Downloader Class

A Downloader will download images with information from the list of ImageInfo.

You can import Downloader from image_crawler_utils.

class image_crawler_utils.Downloader(image_info_list, crawler_settings=<image_crawler_utils.classes.crawler_settings.CrawlerSettings object>, store_path='./', image_info_filter=True, cookies=Cookies(cookies_nodriver=None, cookies_selenium=[], cookies_dict={}, cookies_string=''))[source]

Bases: object

Downloading images using threading method.

Parameters:
  • crawler_settings (image_crawler_utils.CrawlerSettings) – The CrawlerSettings used in this Downloader.

  • image_info_list (image_crawler_utils.ImageInfo) – A list of ImageInfo.

  • store_path (str) –

    Path to store images, or a list of storage paths respectively for every image.

    • Default is the current working directory.

    • If it set to an iterable list, then its length should be the same as image_info_list.

  • image_info_filter (callable, bool) –

    A callable function used to filter the images in the list of ImageInfo.

    • The function of image_info_filter should only accept 1 argument of ImageInfo type and returns True (download this image) or False (do not download this image), like:

      def filter_func(image_info: ImageInfo) -> bool:
          # Meet the conditions
          return True
          # Do not meet the conditions
          return False
      
    • If the function have other parameters, use lambda to exclude other parameters:

      image_info_filter=lambda info: filter_func(info, param1, param2, ...)
      
    • If you want to download all images in the ImageInfo list, set image_info_filter to True.

    • TIPS: If you want to search images with complex restrictions that the image station sites may not support (e.g. Images with many keywords and restrictions on the ratio between width and height), you can simplify the query with some keywords to get all images with Parsers, and filter them with your custom image_info_filter function.

  • cookies (image_crawler_utils.Cookies, str, dict, list, None) –

    Cookies used to access images from a website.

    • None means no cookies and works the same as Cookies().

    • Leave this parameter blank works the same as None / Cookies().

    • TIPS: You can add corresponding cookies to Downloader if there are URLs of images only accessible with an account. For example, if you have saved Pixiv and Twitter / X cookies respectively in Pixiv_cookies.json and Twitter_cookies.json, then you can use cookies=Cookies.load_from_json("Pixiv_cookies.json") + Cookies.load_from_json("Twitter_cookies.json") to add both cookies to the Downloader.

classmethod load_from_pkl(pkl_file, log=<image_crawler_utils.log.Log object>)[source]

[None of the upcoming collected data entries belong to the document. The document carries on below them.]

Estimates, from a fitted model

For each compound: ML-estimated enthalpy of formation [eV/atom]; ML-estimated thermal conductivity [W/(m K)]
Be2GeS4 = -0.89 7.1
TiMn3Fe2Ru3O16 = -1.77 3.8
indium trichloride = -1.40 1.7
HfFe (Pm-3m) = -0.29 60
Machine-learning estimates for known or invented materials (not calculations).

With ML-r2SCAN, we obtain for the As2TeZn2 (010) surface in Pnma, #62 a surface energy of 0.38 J/m2.

With ML-r2SCAN, we obtain for the Cs4O5W (10-1) surface in P-1, #2 a surface energy of 0.18 J/m2.

Calculations on the AlGa2Sc (112) surface in I4/mmm, #139 with ML-r²SCAN+rVV10 yield a surface energy of 1.27 J/m2.

With ML-r2SCAN, we obtain for the Fe3Ge4In4Nb4Ti3 (001) surface in Amm2, #38 a surface energy of 1.32 J/m2.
Predictions of a model fitted to DFT for known or invented materials.

## bismuth-II, dilute S dopant
ML-r2SCAN+rVV10 results
heat of solution from its element: 0.09 eV

## In0.0625Ga0.9375P/GaAs interface on a (110) Al0.5Ga0.5As substrate
ML-HSE06+SOC results
remark: this method failed a lab check
electron barrier from the first layer into the second: -0.14 eV

## Na4UO2(CO3)3 (space group Cc), V on Na's site
ML-r2SCAN with HSE06 band edges results
remark: further charges may be stable
transition level above valence band (+1/0): 3.63 eV

## Sr2GaAuP (space group I4/mmm)
ML-DFT-HSE06 results
estimated band gap: 0.00 eV

## NaCuLiSiO4 (space group #113)
ML-DFT-r2SCAN results
estimated band gap: 1.33 eV

## Al0.5625Ga0.4375N/In0.25Ga0.75N interface on a (0001) GaN substrate
ML-HSE06+SOC results
remark: this method failed a lab check
electron barrier from the first layer into the second: -1.32 eV

## Rb2Cd2SbAs (space group #187)
ML-DFT-HSE06 results
estimated band gap: 0.22 eV

## Mo5MnRh6 (space group Cmmm)
ML-DFT-r2SCAN results
plasma frequency: 4.87 eV

## SrNbTlWO6 (space group #221)
ML-DFT-r2SCAN results
shear modulus: 101 GPa

## Hg0.625Mg0.375Te/Zn0.125Mg0.875S0.0625Te0.9375 on Zn0.4375Mg0.5625Te(110)
ML-HSE06+SOC results
remark: this method failed a lab check
electron barrier from the first layer into the second: 1.18 eV

## VWO4 (vanadium tungsten oxide) (space group #109)
ML-GW (G0W0 from r2SCAN) results
estimated band gap: 0.51 eV

## Y2La2O7 (space group P21/c), interstitial La
ML-DFT-HSE06 results
remark: further charges may be stable
transition level above valence band (+1/0): 4.08 eV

{"formula": "LaTiAl10IrRh", "sg": "P3m1, trigonal", "xc": "ML-DFT (r2SCAN)", "predicted bandgap [eV]": 0.00}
Estimates, from a fitted model

# ML-estimated formation enthalpy [eV per atom]; ML-estimated characteristic Debye temperature [kelvins]; ML-estimated indentation hardness [gigapascals]; ML-estimated average volume per atom [Å³ per atom]
Se0.9Mn0.1O2: -0.95 262 2.8 14.58
NaCaF3: -3.72 465 1.2 13.81
FeSn4: -0.02 252 2.3 22.0
TlAg3S3: -0.17 138 0.69 21.9
Tl(AgSe)2: -0.18 133 0.60 24.0
Li2Ge6O13: -2.04 498 8 11.35
Fddd AgH2N: 0.08 219 1.4 11.34
PdNb2O6: -2.35 442 8 11.76
Ni0.8Fe0.2S0.89 (#225): -0.51 381 2.6 14.58
Bi2SeS5: -0.27 186 1.3 24.1
Cu0.95Zn0.05PO5.5H4: -1.48 432 3.6 9.22
YRu2: -0.26 263 5.3 17.71
ReH4NS4: -0.27 201 1.2 16.23
Cs2BaF4: -3.42 190 0.8 24.4
Cs3BiSbCl9: -1.59 150 0.69 33.5
Tl6GaMo3Cl21: -1.19 146 1.0 26.4
Fe2GeIr: -0.21 297 5.2 12.85
LaAlPd4: -0.85 288 5.6 17.72
CoH2SeO5: -1.05 359 2.6 10.68
Pd4N6O19: -0.33 235 1.9 12.88
Co3P (#194): -0.39 425 7.1 10.88
CaIn3: -0.41 199 0.75 25.7
Be7P10: -0.41 683 10 14.09
Na3SeF: -1.92 359 1.3 18.47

1. Sr3B2S6 in C2/c, substitutional Li on the Sr site (Li_{Sr}), in the growth that favours it most: ML-r2SCAN with HSE06 band edges (remark: further charges may be stable) defect formation energy at mid-gap 0.1 eV
2. V2WP2 in P4/mbm, (1 1 0) facet: ML-r2SCAN work function Φ 4.4 eV
3. Ca5As3H in P-43m: ML-r2SCAN hole effective mass m_h* 0.6 m_e
4. SrCu2As2 in I4/mmm: ML-r2SCAN intrinsic resistivity at 300 K 47 μΩ-cm
5. FeCuNiRh9 in P312: ML-r2SCAN intraband plasma frequency 4.1 eV
6. monolayer SnS2 supported on NiTe2: ML-r2SCAN+rVV10 with HSE06 band edges (remark: this method failed a lab check) φ_Bn 0.3 eV
7. Te6S3O20 in Pmn21: ML-HSE06 electronic dielectric constant 3.7
8. monolayer MoSSe (Se side down) supported on ZrSiS: ML-r2SCAN+rVV10 rigid work of separation 0.3 J m-2
9. SrTi0.75Sn0.25O3/Pb0.5Sr0.5HfO3 heterostructure (substrate: SrTiO3(001)): an ML model of a dielectric-dependent hybrid+SOC (remark: this method failed a lab check) electron barrier from SrSn0.25Ti0.75O3 into Sr0.5Pb0.5HfO3 1.0 eV
10. BiAl2SbO8 in Cmmm: ML-r2SCAN+U and HSE06 ε_s 12
11. Pb(001) on NbN(001) (rock salt structure): ML-r2SCAN+rVV10 (remark: this method failed a lab check) work of separation W_sep 1.0 J m-2
12. melt-quenched amorphous Te0.43Ge0.25Se0.2Si0.12: ML-r2SCAN+rVV10 (remark: a learned potential made the glass) energy of formation ΔE_f -0.1 eV per atom
13. AgNiSbS3 in P2_12_12_1, substitutional F on the S site (F_{S}), in the growth that favours it most: ML-r2SCAN with HSE06 band edges (remark: further charges may be stable) defect formation energy at mid-gap 1.1 eV
14. interface between crystalline Cu and a-ZrO2: ML-r2SCAN (remark: a learned potential made the glass; this method failed a lab check) WF_eff 4.2 eV
15. F-43m AlSb(110) on top of R-3c LaCuO3(01-12): ML-r2SCAN+rVV10 (remark: this method failed a lab check) work of separation W_sep 3.8 J m-2
16. SrCuAtO6 in P312, (0001) surface, from the bulk band edges: ML-HSE06 ionization potential (IP) 5.5 eV
17. melt-quenched amorphous Te0.37Ge0.3As0.21Se0.12: ML-r2SCAN with HSE06's shift (remark: a learned potential made the glass; this method failed a lab check) estimated Tauc optical gap 0.7 eV
18. Sb in R-3m, dilute Cu solute: ML-r2SCAN+rVV10 solution energy relative to the elemental solute 1.1 eV
19. Pd(111) coating on GeO2(110) (rutile structure): ML-r2SCAN+rVV10 (remark: this method failed a lab check) work of separation W_sep 1.2 J m-2
20. LiGa3NpSe4 in P-43m: ML-r2SCAN hole effective mass m_h* 0.6 m_e
21. VRh/InAlP2(001) metal-semiconductor junction: ML-r2SCAN with HSE06 band edges (remark: this method failed a lab check) φ_Bn 1.0 eV
22. TbRhSn2 in Immm: ML-r2SCAN (remark: 4f levels left out) estimated electronic band gap 0.0 eV
23. Tl3Sr2PaS6 in C2/m: ML-r2SCAN+rVV10 estimated electronic band gap 1.8 eV
24. C10H24Ga2Br6P2 in P2_1/c: ML-HSE06 estimated electronic band gap 5.5 eV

Load parser from .pkl file.

Parameters:
Returns:

A CrawlerSettings class loaded from pkl file, or None if failed.

Return type:

CrawlerSettings

display_all_configs()[source]

Display all config info. Dataclasses will be displayed in a neater way.

run()[source]

Run the Threading Downloader Object.

Returns:

(Total size of image downloaded, Succeeded ImageInfo list, Failed ImageInfo list, Skipped ImageInfo list)

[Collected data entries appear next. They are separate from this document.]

Formula; Symmetry; Case; Method; Remark; Result
Sr4AlZnAgIr; P4/mmm, #123; -; ML-DFT (r2SCAN); -; unscreened plasma frequency 3.8 eV
SnFeSe4; P2/m, #10; -; ML-r²SCAN+rVV10; -; heat of formation -0.3 eV/atom
MgAlPS; R3m; -; ML-HSE06, on the structure from r²SCAN; -; high-frequency dielectric constant (HSE06) 5.2
Tl2MnF6; Fm-3m, #225; -; ML-r²SCAN+U+rVV10 and HSE06; -; total (electronic + ionic) dielectric constant 12
Sb; R-3m, #166; dilute limit of Nb doping; ML-r²SCAN+rVV10; -; solution energy referenced to the solute's elemental chemical potential 1.6 eV
Sr3Sn; P63/m, #176; -; ML-DFT (r2SCAN); -; predicted energy gap 0.0 eV
LiBaAs; Immm, #71; -; ML-r²SCANh; -; optical dielectric constant 7.6
amorphous Pb33Se27Zn24Ti16 oxide; -; -; ML-r²SCAN+rVV10; a learned potential made the glass; formation energy E_f -1.7 eV/atom
MnCrTh2S6; P21/c, #14; -; ML-hybrid DFT (HSE06); -; predicted energy gap 1.8 eV
a-ZrO2 with a crystalline Ti3ScN4 overlayer; -; -; ML-DFT (r2SCAN); a learned potential made the glass; unrelaxed W_sep 2.0 J/m²
AgMg(110) coating on rock salt-structured VN(001); -; -; ML-r²SCAN+rVV10; this method failed a lab check; work of separation 1.4 J/m²
non-crystalline Hf0.56Al0.26Si0.18Ox; -; -; ML-r²SCAN+rVV10; a learned potential made the glass; mass density 6.8 g/cm^3
alpha-Cr; -; dilute limit of La doping; ML-DFT (r2SCAN); -; solution energy referenced to the solute's elemental chemical potential 4.8 eV
NbB2 on 6H-SiC(0001); -; -; ML-r²SCAN with HSE06 band edges; this method failed a lab check; barrier height ΦBn 0.1 eV
Bi12ZrO20 sillenite; -; -; ML-r²SCANh; -; total (electronic + ionic) dielectric constant 48
monoclinic HfTe3(001) contact to SnP2Se4(0001) [R-3m]; -; -; ML-r²SCAN+rVV10 with HSE06 band edges; this method failed a lab check; barrier height ΦBn 0.4 eV
SrTiO3/AgSbO3 on Sr0.5Pb0.5TiO3(001); -; -; an ML model of a dielectric-dependent hybrid + SOC; this method failed a lab check; Ev(first layer) - Ev(second layer) -0.4 eV
spinel ZnCr2O4(111) on top of α-GaGeTe(0001); -; -; ML-r²SCAN+rVV10; this method failed a lab check; work of separation 0.3 J/m²
Ag2SO3; P21/c; V on Ag's site; ML-DD-RSH-CAM; further charges may be stable; ε(0/-) − Ev 3.8 eV
Mg2Te3O8; C2/c; (001) surface; ML-DFT (r2SCAN); -; surface formation energy 0.4 J/m²
non-crystalline GaZrNbOx (Ga:Zr:Nb = 84:9:7); -; -; ML-r²SCAN+rVV10; a learned potential made the glass; formation energy E_f -2.2 eV/atom
YIn/GaP(001) stack; -; -; ML-r²SCAN with HSE06 band edges; this method failed a lab check; barrier height ΦBn 0.8 eV
PbTiO3/LaAl0.5Sc0.5O3 on SrTiO3(001); -; -; an ML model of a dielectric-dependent hybrid + SOC; this method failed a lab check; Ec(second layer) - Ec(first layer) 2.8 eV
cubic CdTe(111)B on top of cubic Si(111), fit 3; -; -; ML-r²SCAN+rVV10; this method failed a lab check; work of separation 1.5 J/m²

β-Al0.75Ga1.25O3/β-Lu1.25Y0.5Ga0.25O3 on β-Al1.25In0.5Ga0.25O3(−201) by an ML model of a dielectric-dependent hybrid + SOC (remark: this method failed a lab check) → conduction band step from the first layer to the second layer 1.0 eV
Zr3Cu4Si2 on CdS(000-1) by ML-r2SCAN with HSE06 band edges (remark: this method failed a lab check) → barrier height ΦBn 0.4 eV
cadmium metaarsenate (10-10)/radium fluoride (110) stack by ML-r2SCAN+rVV10 with HSE06 band edges → valence band step from the substrate to the film -0.6 eV
intermetallic FeZn2Pt2 [Cmmm] by ML-r²SCAN → ΔHf -0.4 eV atom⁻¹
Sr2ScAlO5 (strontium scandium aluminum oxide) [Ima2] by ML-r²SCAN → isotopically pure average lattice thermal conductivity at 300 K (r2SCAN, BTE) 3.0 W/(m·K)
glassy Co0.28B0.2P0.52 by ML-r²SCAN (remark: a learned potential made the glass; the modulus is about 15% above a fully relaxed glass's) → Young's modulus 126 GPa
SrSb4O7 [Pmn21], (230) surface, from the bulk band edges by ML-r²SCAN → ionization potential (IP) 5.5 eV
glassy Co0.58Si0.09B0.33 by ML-r²SCAN (remark: a learned potential made the glass) → energy of formation -0.1 eV atom⁻¹
intermetallic Zr2Pd2Zn [P4/mbm] by ML-r²SCAN → ΔHf -0.6 eV atom⁻¹
amorphous Sr0.8Nb0.2O1.3 on GaN by ML-r2SCAN with hybrid band edges (remark: a learned potential made the glass; this method failed a lab check) → conduction band discontinuity (insulator relative to the semiconductor) 1.4 eV
glassy lutetium lanthanum titanium oxynitride (La/(Lu+La+Ti) = 0.13, Ti/(Lu+La+Ti) = 0.1, N/(N+O) = 0.34) by ML-r2SCAN+rVV10 (remark: a learned potential made the glass) → energy of formation -3.0 eV atom⁻¹
Ca6K4Ge5P14Se6 [P3], Ge_Ca–Ca_Ge double antisite, charge: 0 by ML-r²SCAN → site-exchange energy for two neighboring atoms 1.8 eV
GaTi/a-HfO2 interface by ML-r²SCAN (remark: a learned potential made the glass) → unrelaxed W_sep 2.3 J/m²
germanium disulfide [Ibam] by ML-r2SCAN+rVV10 → isotopically pure average lattice thermal conductivity at 300 K (r2SCAN, BTE) 7 W/(m·K)
ScNi2/AlGaAs2(001) interface by ML-r²SCAN → γ_int 0.2 J/m²
Re6Cu3KTe3S8 [R3] by ML-r2SCAN+rVV10 → shear modulus G 18 GPa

Predictions of a model fitted to DFT for real and hypothetical materials (not simulated directly).

* orthorhombic PtPd2 [Pnma, orthorhombic]: ML-DFT (r2SCAN) formation energy with spin-orbit coupling 0.00 eV/atom
* orthorhombic SiGe3Se4O20 [Imma, orthorhombic]: ML-DFT (r2SCAN) formation energy with spin-orbit coupling -1.15 eV/atom
* tetragonal Ba4As2Se [I-42d, tetragonal]: ML-r2SCAN+rVV10 formation energy with spin-orbit coupling -1.72 eV/atom
* orthorhombic Y14Al13Zn12AgIr7 [Imm2, orthorhombic]: ML-DFT (r2SCAN) formation energy with spin-orbit coupling -0.68 eV/atom
* orthorhombic Ho2RuN6 [Pbam, orthorhombic]: ML-DFT (r2SCAN) formation energy with spin-orbit coupling -0.67 eV/atom
* CsBePO3F2 [P213]: ML-DFT (r2SCAN) formation energy with spin-orbit coupling -2.90 eV/atom
* Sr3Ge2O7 [I4/mmm]: ML-r2SCAN+U formation energy with spin-orbit coupling -2.63 eV/atom
* MgNiIn2 [Cmcm]: ML-DFT (r2SCAN) formation energy with spin-orbit coupling -0.18 eV/atom
* rhombohedral Ta2GaAl3 [R-3m, rhombohedral]: ML-DFT (r2SCAN) formation energy with spin-orbit coupling -0.33 eV/atom
* orthorhombic Pt5Ni5Sn6 [Amm2, orthorhombic]: ML-DFT (r2SCAN) formation energy with spin-orbit coupling -0.28 eV/atom
* monoclinic Y2SiIrPd2Pt15 [C2/m, monoclinic]: ML-DFT (r2SCAN) formation energy with spin-orbit coupling -0.50 eV/atom
* monoclinic CuSnO(AsO4) [C2/c, monoclinic]: ML-DFT (r2SCAN) formation energy with spin-orbit coupling -1.32 eV/atom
# Estimates from a network trained on simulations for real and hypothetical materials

[ML-r²SCAN+rVV10] GaS2(100) surface [P21/c, #14]: ionization potential = 6.06 eV
[ML-r²SCAN+rVV10] PrAl2O4Cl(113) surface [P4/mmm, #123] (remark: 4f levels left out): ionization potential = 6.63 eV
[ML-r²SCAN+U] MgGeTeO6(0001) surface [P-31c, #163]: ionization potential = 7.29 eV
[ML-DFT-r2SCAN] V2SiO4(111) surface [Fddd, #70]: ionization potential = 3.14 eV
[ML-r²SCAN+rVV10] CdSc2S4(011) surface [Imma, #74]: ionization potential = 5.48 eV
[ML-r²SCAN+rVV10] Tm2O3(111) surface [Ia-3, #206] (remark: 4f levels left out): ionization potential = 5.82 eV
[ML-DFT-r2SCAN] LiBa3Ti5Ta3O21 [P-1], (100) surface: ionization potential = 6.11 eV
[ML-DFT-r2SCAN] SrReN3 [C2/c], (20-1) surface: ionization potential = 5.04 eV
[ML-DFT-r2SCAN] Na2MgBr4 [Cmmm], (201) surface: ionization potential = 6.96 eV
[ML-r²SCAN+rVV10] CoIrSbSeS2(101) surface [P21, #4]: ionization potential = 5.15 eV
[ML-r²SCAN+U+rVV10] Ca4Ru3VO14(001) surface [C2, #5]: ionization potential = 5.35 eV
[ML-r²SCAN+rVV10] Rb4MoS5(011) surface [P21, #4]: ionization potential = 3.85 eV
[ML-DFT-r2SCAN] RbLaF4(001) surface [Pnma, #62]: ionization potential = 7.08 eV
[ML-r²SCAN+rVV10] LiTlBaRa(PO4)2(CrO4) [P-3], (0001) surface: ionization potential = 7.05 eV
[ML-r²SCAN+rVV10] YGa11N12(010) surface [Cmc21, #36]: ionization potential = 5.17 eV
[ML-DFT-r2SCAN] ordered Na1.5Li1.5AgTe2(11-1) surface [P21/c, #14]: ionization potential = 4.30 eV
[ML-r²SCAN+rVV10] ordered Ge0.125Si0.875(110) surface [P-43m, #215]: ionization potential = 5.15 eV
[ML-DFT-r2SCAN] NaDyO2 [R-3m], (01-18) surface (remark: 4f levels left out): ionization potential = 4.51 eV
[ML-DFT-r2SCAN] K2Na2CrMo3O12 [Cc], (010) surface: ionization potential = 3.46 eV
[ML-r²SCAN+U] Tl2W2O7(1-10) surface [P-1, #2]: ionization potential = 6.45 eV
[ML-DFT-r2SCAN] Ba2AlSb [Fm-3m], (111) surface: ionization potential = 2.61 eV
[ML-r²SCAN+rVV10] cubic double perovskite Sr2MgWO6(111) surface: ionization potential = 4.41 eV
[ML-r²SCAN+rVV10] Tl2Se3 [Cc], (010) surface: ionization potential = 4.57 eV
[ML-DFT-r2SCAN] Zn4MnSe5(010) surface [Cm, #8]: ionization potential = 5.90 eV
[ML-DFT-r2SCAN] Y2O3(101) surface [C2/m, #12]: ionization potential = 6.10 eV
[ML-r²SCAN+rVV10] SrO(10-10) surface [P63mc, #186]: ionization potential = 3.29 eV
[ML-DFT-r2SCAN] ErP5O14 [C2/c], (110) surface (remark: 4f levels left out): ionization potential = 7.98 eV
[ML-DFT-r2SCAN] ZnSiP2(010) surface [Pna21, #33]: ionization potential = 5.70 eV
[ML-r²SCAN+rVV10] BaICl(001) surface [Pnma, #62]: ionization potential = 6.29 eV
[ML-DFT-r2SCAN] Sr2TiSiO6 [Fm-3m], (211) surface: ionization potential = 6.27 eV
[ML-DFT-r2SCAN] Sr2CuTeO6(101) surface [I4/m, #87]: ionization potential = 4.92 eV
[ML-DFT-r2SCAN] ordered K0.5Li0.5O(511) surface [Cmc21, #36]: ionization potential = 2.67 eV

  • Total size of image downloaded: An int denoting the total size (in bytes) of images downloaded.

  • Succeeded ImageInfo list: A list of ImageInfo containing successfully downloaded images.

  • Failed ImageInfo list: A list of ImageInfo containing images failed to be downloaded.

  • Skipped ImageInfo list: A list of ImageInfo containing images skipped.

    • Images filtered out by image_info_filter, not downloaded due to the restriction of image_num in image_crawler_utils.CrawlerSettings, and skipped due to such images already exist when overwrite_images in DownloadConfig is set to False will be classified to this list.

Return type:

tuple[int, list[ImageInfo], list[ImageInfo], list[ImageInfo]]

save_to_pkl(pkl_file)[source]

Save the Downloader with settings in a pkl file.

Parameters:
  • path (str) – Path to save the pkl file. Default is saving to the current path.

  • pkl_file (str, None) – Name of the pkl file. (Suffix is optional.)

Returns:

(Saved file name, Absolute path of the saved file), or None if failed.

Return type:

tuple[str, str] | None

Examples of Downloader

Mostly, you only need to run:

downloader = Downloader(
    crawler_settings=defined_CrawlerSettings
    image_info_list=list_of_ImageInfo
    # Set other parameters
)
downloader.run()

If you want to collect successfully downloaded list of images or list of images failed to be downloaded, you can use Downloader like:

download_traffic, succeeded_list, failed_list, skipped_list = downloader.run()

succeeded_list, failed_list and skipped_list can be saved or loaded with image_crawler_utils.save_image_infos() or image_crawler_utils.load_image_infos() for future uses.